The United States' national security depends on a secure, reliable and resilient cyberspace.
The inclusion of digital systems into every aspect of US national security has been underway since World War II and has increased with the proliferation of Internet enabled devices.
There is an increasing need to develop a robust deterrence framework within which the US and its allies can dissuade would be adversaries from engaging in various cyber activities.
Yet despite a desire to deter adversaries, the problems associated with dissuasion remain complex, multifaceted, poorly understood and imprecisely specified.
Challenges including, credibility, attribution, escalation and conflict management to name but a few remain ever present and challenge the US in its efforts to foster security in cyberspace.

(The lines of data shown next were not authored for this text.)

Relaxed structures: Fm-3m Ir(100) on P4/mmm FePd(001)

1 cell of Ir(100) on 1 of FePd(001), with [01-1] along [100]; the film is strained by −0.4% and −0.4% in the plane and +0.4% along its normal. The learned potential PET-MAD placed the film on the substrate, for up to three pairs of terminations. DFT then relaxed up to 6 Å on each side of the interface, with the rest of the substrate held and the rest of the film rigid, and the same atoms of each slab alone.

The interface (Fe4Ir7Pd4), relaxed in r2SCAN+rVV10:
15
Lattice="2.6999 0 0 0 2.6999 0 0 0 40.32" pbc="T T F"
Pd 1.35 1.35 7.037
Fe 0 0 8.898
Pd 1.35 1.35 10.759
Fe 0 0 12.62
Pd 1.35 1.35 14.48
Fe 0 2.7 16.32
Pd 1.35 1.349 18.164
Fe 2.7 2.699 20.015
Ir 1.35 1.349 21.859
Ir 2.699 2.699 23.773
Ir 1.349 1.349 25.688
Ir 2.699 0 27.63
Ir 1.35 1.348 29.566
Ir 0.002 2.696 31.498
Ir 1.354 1.344 33.331

The strained slab of Fm-3m Ir(100) alone (Ir7), relaxed in r2SCAN+rVV10:
7
Lattice="2.6999 0 0 0 2.6999 0 0 0 25.6" pbc="T T F"
Ir 1.351 1.352 7.073
Ir 0.001 0.003 8.924
Ir 1.351 1.353 10.855
Ir 0.001 0.004 12.799
Ir 1.351 1.352 14.735
Ir 0.003 0 16.668
Ir 1.356 1.348 18.5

These challenges need to be addressed in a deliberate and multidisciplinary approach that combines political and technical realities to provide a robust set of policy options to decision makers. The Cyber Deterrence Problem brings together a multi-disciplinary team of scholars from multiple institutions with expertise in computer science, deterrence theory, cognitive psychology, intelligence studies, and conflict management to analyze and develop a robust assessment of the necessary requirements and attributes for achieving deterrence in cyberspace.
Beyond simply addressing the base challenges associated with deterrence many of the chapters also propose strategies and tactics to enhance deterrence in cyberspace and emphasize conceptualizing how the US deters adversaries.